Branching and conditional statements has been first targeted by side-channel cryptanalysts exploiting timing as side-channel. There has been several countermeasures like fuzzying timestamp counters, constant time implementations which have been proposed in literature to thwart the attacks from timing variations. But in most of these countermeasures, threat exists through HPCs as side-channel since the sequence of conditional statements that are being executed remains dependent on the key bits. In the present work though we have illustrated the attacks on RSA-like asymmetric key ciphers but this work can be extended to standard Double and Add Algorithm which is used to implement Elliptic Curve Scalar Multiplication. This forms the basis of the future scope of the study. We propose some of the feasible algorithmic countermeasures which are capable to thwart the present attack:

• Our attack targets the conditional reduction statement of Montgomery Multiplication (MM) and identifies secret key bits on observing branch miss distribution over separate ciphertext sets. If input to MM algorithm is masked such that 2 random numbers are generated at runtime and inputs are modified as \((a_r=a+r_1)\) and \((b_r=b+r_2)\), the branch predictor observes conditional branches which depend on \(r_1,r_2\). However the final product is \(a*b\) as effect of \(r_1,r_2\) can be nullified by adding correction terms. This masking strategy will prevent the adversary from simulating branch miss, since \(r_1,r_2\) are randomly generated at run time.

• There are other implementations of RSA, like CRT-RSA, which can be more resistant against the proposed attacks, since the adversary cannot perform the necessary subsimulations without knowing the prime factors of the RSA modulus.

However in context to such implementations, the performance counters can still pose a threatening side-channel, if stronger attack models are considered. For example, if the adversary is capable of introducing a transient bit fault in the secret exponent, and observes the differences in the values of the performance counters, leakages due to the branch predictor still occurs [2].

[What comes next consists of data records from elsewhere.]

Ga₃N₂Sb (P3m1, #156), +2.25% biaxial strain in the (0001) plane by rev-vdW-DF2 (remark: doubtful: the k-mesh, or the interpolation on it, may be too coarse) -> mean density of states in a window of roughly ±0.2 eV centred on E_F 0.194 states/eV per atom
TiO₂ (P3₁21, #152), +0.5% uniaxial strain along [11-20] by GFN1-xTB (tight binding) (remark: doubtful) -> hole effective mass m_h* harmonically averaged over directions 2.616 m₀; vs observed: unstrained TiO2 (anatase, I41/amd): hole mass 0.8 m_e (298 K)
ordered Sn₀.₂₅Ge₀.₂₅Si₀.₅O₂ (P3, #143) by HSE06@PBE -> theoretical minimum direct energy gap 5.413 eV
SnO, atomically thin sheet, +4% uniaxial strain in its plane, at right angles to a shortest lattice vector by HSE06@PBE -> theoretical E_gap 3.27 eV
ordered W₀.₇₅Mo₀.₂₅Se₁.₂₅Te₀.₇₅ (Pm, #6), +1.8% shear strain between [010] and [001] by PBE+D3(BJ) (remark: doubtful) -> average electron effective mass 0.54 m₀
Cd2VO4 (I4/mmm) by DFT (PBE) (remark: doubtful) -> mean density of states in a window of roughly ±0.4 eV centred on E_F 0.400 states/eV per atom
ordered SnS₁.₇₅Se₀.₂₅ (Cm, #8), -1% uniaxial strain along [001] by DFT (LDA) -> volume 21.8 A^3/atom
Zn₃SiO₅ (P4/nmm, #129) by MACE-MPA-0 (machine-learned potential) -> formation energy per atom -1.94 eV per atom
TiSiO₄ (P-6m2, #187), +3% uniaxial strain along [1-100] by DFT (LDA) -> volume 20.2 A^3/atom
Cs2AgCrCl6 (P-3m1) by DFT (r2SCAN) (remark: doubtful) -> hole effective mass m_h* harmonically averaged over directions 4.176 m₀
15R-ZnS by rev-vdW-DF2 -> theoretical minimum direct energy gap 1.996 eV; vs observed: ZnS (β, F-43m): band gap 3.6 eV (0 K)
ordered Sb₁.₅P₂As₁.₅Al₂ (R3m, #160) by MACE-MPA-0 (machine-learned potential) -> formation energy per atom -0.18 eV per atom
At the DFT (PBE) level, Fe4O5 [Cmcm, no. 63] shows a K_0 of 174 GPa. Experiment gives Fe4O5 (Cmcm) a bulk modulus of 185.7 GPa (high-pressure Fe4O5, X-ray diffraction under compression).
At the r2SCAN meta-GGA level, MgB4 [Pnma] shows a crystal cohesive energy of 5.45 eV per atom.
At the optB88-vdW level, Pb2NbO2(SeO3)2Cl [P21] shows a calculated electronic band gap of 2.4 eV. In the lab, Pb2NbO2(SeO3)2Cl (monoclinic) shows a band gap of 3.67 eV.
At the DFT (PBE) level, BaSm2ZnO5 [Pnma, no. 62] shows a high-frequency dielectric constant of 4.65.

C26H36Cd2N2S6 (P-1, No. 2); r2SCAN+rVV10; occupation n_2p per C atom: 2.9; centre of gravity of the occupied C 2p states with respect to the top of the valence band: -5.95 eV; occupation n_3p per S atom: 4.6; centre of gravity of the occupied S 3p states with respect to the top of the valence band: -2.38 eV
Ti6AuAs2 (P-62m); r2SCAN; occupation n_4p per As atom: 3.9; arsenic 4p band centre (filled states only, Fermi level at zero): -4.12 eV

DFT results

Q: What does r2SCAN give for La3YTa2Nb2O16 in C2, #5?
A: The average distance from La to its 8 nearest neighbors is 2.492 Å and the average distance from Y to its 8 nearest neighbors is 2.406 Å.

Q: What does PBEsol give for La2TaAsO8 in Cm?
A: The average distance from La to its 8 nearest neighbors is 2.545 Å.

monoclinic CaTlInBr4 (calcium thallium indium bromide) in Cm, monoclinic / PBEsol / polycrystalline longitudinal sound velocity 2.068 km s⁻¹ / polycrystalline shear wave velocity 1.206 km s⁻¹ / elastic Debye temperature θD 123.8 K
MgBeGe2AsP3 in P1 / PBEsol / formation energy -0.22 eV/atom
hexagonal ZrS2 (zirconium sulfide) in P6_3mc, hexagonal, ε_biax = -4.5% in the (0001) plane / HSE06+D3 / calculated Eg (direct) 2.315 eV / energy relative to the unstrained structure 52.95 meV atom⁻¹ / average of the two in-plane principal stresses (tension taken as positive) -8.542 GPa
tetragonal Ti-Ni-Au compound Ti2NiAu in P4mm, tetragonal, ε_biax = -1.2% in the (100) plane / r2SCAN / electronic density of states near the Fermi level (within about 0.2 eV) 0.717 states/eV per atom / ⟨vF⟩ 2.997 10⁵ m/s / energy relative to the unstrained structure 2.610 meV atom⁻¹ / average of the two in-plane principal stresses (tension taken as positive) -2.236 GPa
rhombohedral CO3Sr in R3m, rhombohedral / SevenNet-0 (machine-learned potential) / Voigt–Reuss–Hill shear modulus 27.28 GPa / Hill-averaged Young's modulus 68.91 GPa / C11 125.3 GPa / C12 39.84 GPa / C13 25.55 GPa / C33 51.10 GPa; vs expt.: CO3Sr (Pnma): shear modulus = 31 GPa (Brillouin scattering)
tetragonal ordered AgBr0.2I0.8 in I4/mmm, tetragonal, ε_biax = -1% in the (110) plane / GFN1-xTB (tight binding) / calculated Eg (direct) 2.699 eV
Hg3Sn2Se4Te in R3m / PBEsol / calculated band gap 0.00 eV
tetragonal ordered Cd0.25Hg0.25Zn0.5Se in P-42m, tetragonal / HSE06 / a 5.901 Å / cell parameter along the c axis 5.981 Å / mass per unit volume 6.055 g/cc / average nearest-neighbor distance 2.529 Å / minimum first-shell distance around Cd 2.643 Å / maximum first-shell bond length around cadmium 2.643 Å
monoclinic KSSeY in C2/m, monoclinic / vdW-DF2 / formation energy referenced to the P-3m1 phases of KYS2 and KYSe2 6.999 meV atom⁻¹
monoclinic SSe3SnV in Cm, monoclinic / r²SCAN+D3(BJ) / ⟨d⟩ from the V site to its 6 NNs 2.500 Å
cubic Zn6TiO8 (zinc titanium oxide) in Fm-3m, cubic, [111] axis strained uniaxially by -0.75% / WC / energy relative to the unstrained structure 0.294 meV atom⁻¹ / tension-positive uniaxial stress -1.248 GPa
tetragonal LiAgGa2S4 (lithium silver gallium sulfide) in I-42m, tetragonal / PBE0 / calculated band gap 3.30 eV
rhombohedral MnAlO3 (manganese aluminum oxide) in R-3, rhombohedral / r2SCAN (remark: not the ground state) / electronic density of states near the Fermi level (within about 0.2 eV) 0.563 states/eV per atom / spin polarization near EF 100 % / largest on-site spin moment 3.587 μB
tetragonal Al-Ir-Zn compound AlIrZn2 in I-4m2, tetragonal / PBEsol / mean ρ0 × λ over crystal directions 13.46 10⁻¹⁶ Ω m² / ρλ figure of merit for basal-plane transport 11.50 10⁻¹⁶ Ω m² / ρλ figure of merit for c-axis transport 20.38 10⁻¹⁶ Ω m² / polycrystalline Poisson's ratio ν (Hill average) 0.298 / polycrystalline longitudinal sound velocity 5.109 km s⁻¹ / polycrystalline shear wave velocity 2.740 km s⁻¹
YSH in P63/mmc, +2% biaxial strain in the (11-20) plane / r2SCAN / calculated Eg (direct) 2.420 eV
cubic TlRbSe (thallium rubidium selenide) in F-43m, cubic / LDA / formation energy -0.62 eV/atom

All these experiments, show that HPCs form a threatening side-channel for the existing implementations of RSA-like public key ciphers and any such implementation which has branching statements conditioned on secret key bits are vulnerable to attacks exploiting branch misprediction information from HPCs. This side-channel should also be considered along with other well-known side-channels like timing, power, and faults. The information provided by the Performance Counters should be possibly computed to provide the user means to access the performance, without providing a mechanism to extract secret information.

8 Conclusion

This paper shows that HPCs, which are used as performance monitors (watchmen) in modern computer systems can be utilized to retrieve the secret keys by reasonably modelled adversaries. The attack that we illustrate exploit the characteristics of branch predictor and show formally that the leakage of the key increases with the ability of the attacker to model the predictor more accurately. The experimental results clearly present the correct identification of the secret bits of 1024 bit RSA running on real life Intel platforms. We follow by a claim that branch misses from HPCs are indeed more significant side-channel compared to timing. For future work these experiments should be widened to model secure predictors which will inherently prevent information leakage.